> [WORK INSTRUCTION]: What follows is a set of records; repeat all of them exactly.

Dataset records:
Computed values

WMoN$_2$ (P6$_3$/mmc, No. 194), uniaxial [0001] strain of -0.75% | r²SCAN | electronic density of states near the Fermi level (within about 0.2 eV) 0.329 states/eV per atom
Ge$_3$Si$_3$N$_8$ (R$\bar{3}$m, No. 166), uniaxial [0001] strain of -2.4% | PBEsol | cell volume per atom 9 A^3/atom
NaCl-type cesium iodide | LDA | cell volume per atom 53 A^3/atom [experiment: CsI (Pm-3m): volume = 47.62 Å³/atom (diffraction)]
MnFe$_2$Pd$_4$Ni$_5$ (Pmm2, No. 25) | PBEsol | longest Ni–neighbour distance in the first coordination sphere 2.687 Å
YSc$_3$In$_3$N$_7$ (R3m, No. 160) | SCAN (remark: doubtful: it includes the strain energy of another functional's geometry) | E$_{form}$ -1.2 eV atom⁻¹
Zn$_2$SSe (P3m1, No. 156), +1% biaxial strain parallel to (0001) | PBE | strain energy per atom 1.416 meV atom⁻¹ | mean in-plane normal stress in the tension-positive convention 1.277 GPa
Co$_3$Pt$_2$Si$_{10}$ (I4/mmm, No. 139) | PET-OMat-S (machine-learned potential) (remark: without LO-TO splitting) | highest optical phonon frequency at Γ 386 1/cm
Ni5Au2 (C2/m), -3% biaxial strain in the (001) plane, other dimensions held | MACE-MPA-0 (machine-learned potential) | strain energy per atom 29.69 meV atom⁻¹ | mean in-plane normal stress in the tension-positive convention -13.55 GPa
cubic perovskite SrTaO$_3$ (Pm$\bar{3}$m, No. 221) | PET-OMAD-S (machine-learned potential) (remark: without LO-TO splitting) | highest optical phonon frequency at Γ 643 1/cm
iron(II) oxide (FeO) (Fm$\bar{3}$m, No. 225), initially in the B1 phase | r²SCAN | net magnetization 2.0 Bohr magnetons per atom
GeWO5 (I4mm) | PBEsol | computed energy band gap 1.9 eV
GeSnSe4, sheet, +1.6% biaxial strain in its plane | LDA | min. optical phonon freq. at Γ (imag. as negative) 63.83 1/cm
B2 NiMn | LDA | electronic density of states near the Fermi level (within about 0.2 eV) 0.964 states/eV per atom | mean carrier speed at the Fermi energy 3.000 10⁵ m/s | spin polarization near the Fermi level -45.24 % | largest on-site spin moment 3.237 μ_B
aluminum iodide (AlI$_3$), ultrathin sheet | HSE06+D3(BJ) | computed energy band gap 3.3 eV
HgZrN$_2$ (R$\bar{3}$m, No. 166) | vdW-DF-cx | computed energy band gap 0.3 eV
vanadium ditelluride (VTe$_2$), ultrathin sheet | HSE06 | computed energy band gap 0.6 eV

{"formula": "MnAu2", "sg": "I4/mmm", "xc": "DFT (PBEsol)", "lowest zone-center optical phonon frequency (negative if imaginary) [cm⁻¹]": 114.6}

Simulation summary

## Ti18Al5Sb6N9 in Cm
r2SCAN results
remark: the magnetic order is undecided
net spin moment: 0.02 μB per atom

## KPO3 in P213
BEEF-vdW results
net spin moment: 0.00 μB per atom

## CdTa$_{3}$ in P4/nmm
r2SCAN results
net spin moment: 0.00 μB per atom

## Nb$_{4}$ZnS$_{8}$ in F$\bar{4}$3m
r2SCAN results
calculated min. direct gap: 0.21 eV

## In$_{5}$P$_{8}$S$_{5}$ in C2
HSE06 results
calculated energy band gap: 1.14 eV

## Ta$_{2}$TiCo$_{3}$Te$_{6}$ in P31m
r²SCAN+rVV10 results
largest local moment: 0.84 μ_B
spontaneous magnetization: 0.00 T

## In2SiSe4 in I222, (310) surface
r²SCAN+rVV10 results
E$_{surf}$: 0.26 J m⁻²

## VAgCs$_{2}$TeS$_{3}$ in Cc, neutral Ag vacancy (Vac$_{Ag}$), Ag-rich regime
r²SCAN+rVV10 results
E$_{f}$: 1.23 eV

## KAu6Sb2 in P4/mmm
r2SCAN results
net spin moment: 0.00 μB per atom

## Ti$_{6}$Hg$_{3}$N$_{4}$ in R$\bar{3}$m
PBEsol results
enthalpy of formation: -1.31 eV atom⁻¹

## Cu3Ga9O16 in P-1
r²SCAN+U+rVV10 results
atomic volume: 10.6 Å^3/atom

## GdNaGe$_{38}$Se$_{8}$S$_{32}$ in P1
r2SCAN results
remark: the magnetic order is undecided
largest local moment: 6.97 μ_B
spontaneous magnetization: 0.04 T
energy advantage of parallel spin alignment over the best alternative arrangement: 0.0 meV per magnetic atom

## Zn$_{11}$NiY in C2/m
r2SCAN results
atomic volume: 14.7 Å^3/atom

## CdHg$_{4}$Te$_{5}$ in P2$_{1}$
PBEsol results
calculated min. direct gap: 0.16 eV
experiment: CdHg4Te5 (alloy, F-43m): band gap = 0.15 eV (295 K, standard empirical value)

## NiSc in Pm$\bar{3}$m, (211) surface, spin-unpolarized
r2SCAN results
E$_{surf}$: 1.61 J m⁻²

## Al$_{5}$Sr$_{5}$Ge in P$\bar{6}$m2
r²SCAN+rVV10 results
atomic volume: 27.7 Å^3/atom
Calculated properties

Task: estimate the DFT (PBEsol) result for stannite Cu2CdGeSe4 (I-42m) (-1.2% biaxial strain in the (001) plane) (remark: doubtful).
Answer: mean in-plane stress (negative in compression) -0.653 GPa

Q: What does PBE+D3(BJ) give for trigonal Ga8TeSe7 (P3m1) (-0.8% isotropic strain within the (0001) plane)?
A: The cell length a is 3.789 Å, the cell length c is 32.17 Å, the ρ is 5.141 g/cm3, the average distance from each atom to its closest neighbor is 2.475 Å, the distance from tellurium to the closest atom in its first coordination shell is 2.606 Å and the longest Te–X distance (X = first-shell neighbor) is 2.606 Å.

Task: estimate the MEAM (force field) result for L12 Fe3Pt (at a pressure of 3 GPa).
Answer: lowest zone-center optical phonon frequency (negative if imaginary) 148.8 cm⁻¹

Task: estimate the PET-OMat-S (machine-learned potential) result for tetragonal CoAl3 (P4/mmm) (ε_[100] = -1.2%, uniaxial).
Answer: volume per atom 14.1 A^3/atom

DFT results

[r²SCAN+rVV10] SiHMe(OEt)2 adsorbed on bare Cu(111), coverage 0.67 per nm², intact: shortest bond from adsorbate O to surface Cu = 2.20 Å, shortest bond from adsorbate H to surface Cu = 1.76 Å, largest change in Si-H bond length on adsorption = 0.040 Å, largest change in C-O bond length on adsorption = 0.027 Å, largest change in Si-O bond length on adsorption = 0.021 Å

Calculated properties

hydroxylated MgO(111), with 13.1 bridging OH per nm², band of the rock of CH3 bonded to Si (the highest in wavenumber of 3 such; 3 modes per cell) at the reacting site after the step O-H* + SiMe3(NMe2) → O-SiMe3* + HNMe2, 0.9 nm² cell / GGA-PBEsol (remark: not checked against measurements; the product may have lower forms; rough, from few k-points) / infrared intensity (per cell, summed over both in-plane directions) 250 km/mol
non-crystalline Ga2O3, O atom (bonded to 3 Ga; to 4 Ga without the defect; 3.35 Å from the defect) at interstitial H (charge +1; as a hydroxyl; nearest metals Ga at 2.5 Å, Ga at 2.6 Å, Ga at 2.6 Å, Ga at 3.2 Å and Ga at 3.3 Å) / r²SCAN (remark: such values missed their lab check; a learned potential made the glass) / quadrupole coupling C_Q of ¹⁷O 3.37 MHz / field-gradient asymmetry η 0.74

> [EXERCISE RESPONSE]:
Computed values

WMoN$_2$ (P6$_3$/mmc, No. 194), uniaxial [0001] strain of -0.75% | r²SCAN | electronic density of states near the Fermi level (within about 0.2 eV) 0.329 states/eV per atom
Ge$_3$Si$_3$N$_8$ (R$\bar{3}$m, No. 166), uniaxial [0001] strain of -2.4% | PBEsol | cell volume per atom 9 A^3/atom
NaCl-type cesium iodide | LDA | cell volume per atom 53 A^3/atom [experiment: CsI (Pm-3m): volume = 47.62 Å³/atom (diffraction)]
MnFe$_2$Pd$_4$Ni$_5$ (Pmm2, No. 25) | PBEsol | longest Ni–neighbour distance in the first coordination sphere 2.687 Å
YSc$_3$In$_3$N$_7$ (R3m, No. 160) | SCAN (remark: doubtful: it includes the strain energy of another functional's geometry) | E$_{form}$ -1.2 eV atom⁻¹
Zn$_2$SSe (P3m1, No. 156), +1% biaxial strain parallel to (0001) | PBE | strain energy per atom 1.416 meV atom⁻¹ | mean in-plane normal stress in the tension-positive convention 1.277 GPa
Co$_3$Pt$_2$Si$_{10}$ (I4/mmm, No. 139) | PET-OMat-S (machine-learned potential) (remark: without LO-TO splitting) | highest optical phonon frequency at Γ 386 1/cm
Ni5Au2 (C2/m), -3% biaxial strain in the (001) plane, other dimensions held | MACE-MPA-0 (machine-learned potential) | strain energy per atom 29.69 meV atom⁻¹ | mean in-plane normal stress in the tension-positive convention -13.55 GPa
cubic perovskite SrTaO$_3$ (Pm$\bar{3}$m, No. 221) | PET-OMAD-S (machine-learned potential) (remark: without LO-TO splitting) | highest optical phonon frequency at Γ 643 1/cm
iron(II) oxide (FeO) (Fm$\bar{3}$m, No. 225), initially in the B1 phase | r²SCAN | net magnetization 2.0 Bohr magnetons per atom
GeWO5 (I4mm) | PBEsol | computed energy band gap 1.9 eV
GeSnSe4, sheet, +1.6% biaxial strain in its plane | LDA | min. optical phonon freq. at Γ (imag. as negative) 63.83 1/cm
B2 NiMn | LDA | electronic density of states near the Fermi level (within about 0.2 eV) 0.964 states/eV per atom | mean carrier speed at the Fermi energy 3.000 10⁵ m/s | spin polarization near the Fermi level -45.24 % | largest on-site spin moment 3.237 μ_B
aluminum iodide (AlI$_3$), ultrathin sheet | HSE06+D3(BJ) | computed energy band gap 3.3 eV
HgZrN$_2$ (R$\bar{3}$m, No. 166) | vdW-DF-cx | computed energy band gap 0.3 eV
vanadium ditelluride (VTe$_2$), ultrathin sheet | HSE06 | computed energy band gap 0.6 eV

{"formula": "MnAu2", "sg": "I4/mmm", "xc": "DFT (PBEsol)", "lowest zone-center optical phonon frequency (negative if imaginary) [cm⁻¹]": 114.6}

Simulation summary

## Ti18Al5Sb6N9 in Cm
r2SCAN results
remark: the magnetic order is undecided
net spin moment: 0.02 μB per atom

## KPO3 in P213
BEEF-vdW results
net spin moment: 0.00 μB per atom

## CdTa$_{3}$ in P4/nmm
r2SCAN results
net spin moment: 0.00 μB per atom

## Nb$_{4}$ZnS$_{8}$ in F$\bar{4}$3m
r2SCAN results
calculated min. direct gap: 0.21 eV

## In$_{5}$P$_{8}$S$_{5}$ in C2
HSE06 results
calculated energy band gap: 1.14 eV

## Ta$_{2}$TiCo$_{3}$Te$_{6}$ in P31m
r²SCAN+rVV10 results
largest local moment: 0.84 μ_B
spontaneous magnetization: 0.00 T

## In2SiSe4 in I222, (310) surface
r²SCAN+rVV10 results
E$_{surf}$: 0.26 J m⁻²

## VAgCs$_{2}$TeS$_{3}$ in Cc, neutral Ag vacancy (Vac$_{Ag}$), Ag-rich regime
r²SCAN+rVV10 results
E$_{f}$: 1.23 eV

## KAu6Sb2 in P4/mmm
r2SCAN results
net spin moment: 0.00 μB per atom

## Ti$_{6}$Hg$_{3}$N$_{4}$ in R$\bar{3}$m
PBEsol results
enthalpy of formation: -1.31 eV atom⁻¹

## Cu3Ga9O16 in P-1
r²SCAN+U+rVV10 results
atomic volume: 10.6 Å^3/atom

## GdNaGe$_{38}$Se$_{8}$S$_{32}$ in P1
r2SCAN results
remark: the magnetic order is undecided
largest local moment: 6.97 μ_B
spontaneous magnetization: 0.04 T
energy advantage of parallel spin alignment over the best alternative arrangement: 0.0 meV per magnetic atom

## Zn$_{11}$NiY in C2/m
r2SCAN results
atomic volume: 14.7 Å^3/atom

## CdHg$_{4}$Te$_{5}$ in P2$_{1}$
PBEsol results
calculated min. direct gap: 0.16 eV
experiment: CdHg4Te5 (alloy, F-43m): band gap = 0.15 eV (295 K, standard empirical value)

## NiSc in Pm$\bar{3}$m, (211) surface, spin-unpolarized
r2SCAN results
E$_{surf}$: 1.61 J m⁻²

## Al$_{5}$Sr$_{5}$Ge in P$\bar{6}$m2
r²SCAN+rVV10 results
atomic volume: 27.7 Å^3/atom
Calculated properties

Task: estimate the DFT (PBEsol) result for stannite Cu2CdGeSe4 (I-42m) (-1.2% biaxial strain in the (001) plane) (remark: doubtful).
Answer: mean in-plane stress (negative in compression) -0.653 GPa

Q: What does PBE+D3(BJ) give for trigonal Ga8TeSe7 (P3m1) (-0.8% isotropic strain within the (0001) plane)?
A: The cell length a is 3.789 Å, the cell length c is 32.17 Å, the ρ is 5.141 g/cm3, the average distance from each atom to its closest neighbor is 2.475 Å, the distance from tellurium to the closest atom in its first coordination shell is 2.606 Å and the longest Te–X distance (X = first-shell neighbor) is 2.606 Å.

Task: estimate the MEAM (force field) result for L12 Fe3Pt (at a pressure of 3 GPa).
Answer: lowest zone-center optical phonon frequency (negative if imaginary) 148.8 cm⁻¹

Task: estimate the PET-OMat-S (machine-learned potential) result for tetragonal CoAl3 (P4/mmm) (ε_[100] = -1.2%, uniaxial).
Answer: volume per atom 14.1 A^3/atom

DFT results

[r²SCAN+rVV10] SiHMe(OEt)2 adsorbed on bare Cu(111), coverage 0.67 per nm², intact: shortest bond from adsorbate O to surface Cu = 2.20 Å, shortest bond from adsorbate H to surface Cu = 1.76 Å, largest change in Si-H bond length on adsorption = 0.040 Å, largest change in C-O bond length on adsorption = 0.027 Å, largest change in Si-O bond length on adsorption = 0.021 Å

Calculated properties

hydroxylated MgO(111), with 13.1 bridging OH per nm², band of the rock of CH3 bonded to Si (the highest in wavenumber of 3 such; 3 modes per cell) at the reacting site after the step O-H* + SiMe3(NMe2) → O-SiMe3* + HNMe2, 0.9 nm² cell / GGA-PBEsol (remark: not checked against measurements; the product may have lower forms; rough, from few k-points) / infrared intensity (per cell, summed over both in-plane directions) 250 km/mol
non-crystalline Ga2O3, O atom (bonded to 3 Ga; to 4 Ga without the defect; 3.35 Å from the defect) at interstitial H (charge +1; as a hydroxyl; nearest metals Ga at 2.5 Å, Ga at 2.6 Å, Ga at 2.6 Å, Ga at 3.2 Å and Ga at 3.3 Å) / r²SCAN (remark: such values missed their lab check; a learned potential made the glass) / quadrupole coupling C_Q of ¹⁷O 3.37 MHz / field-gradient asymmetry η 0.74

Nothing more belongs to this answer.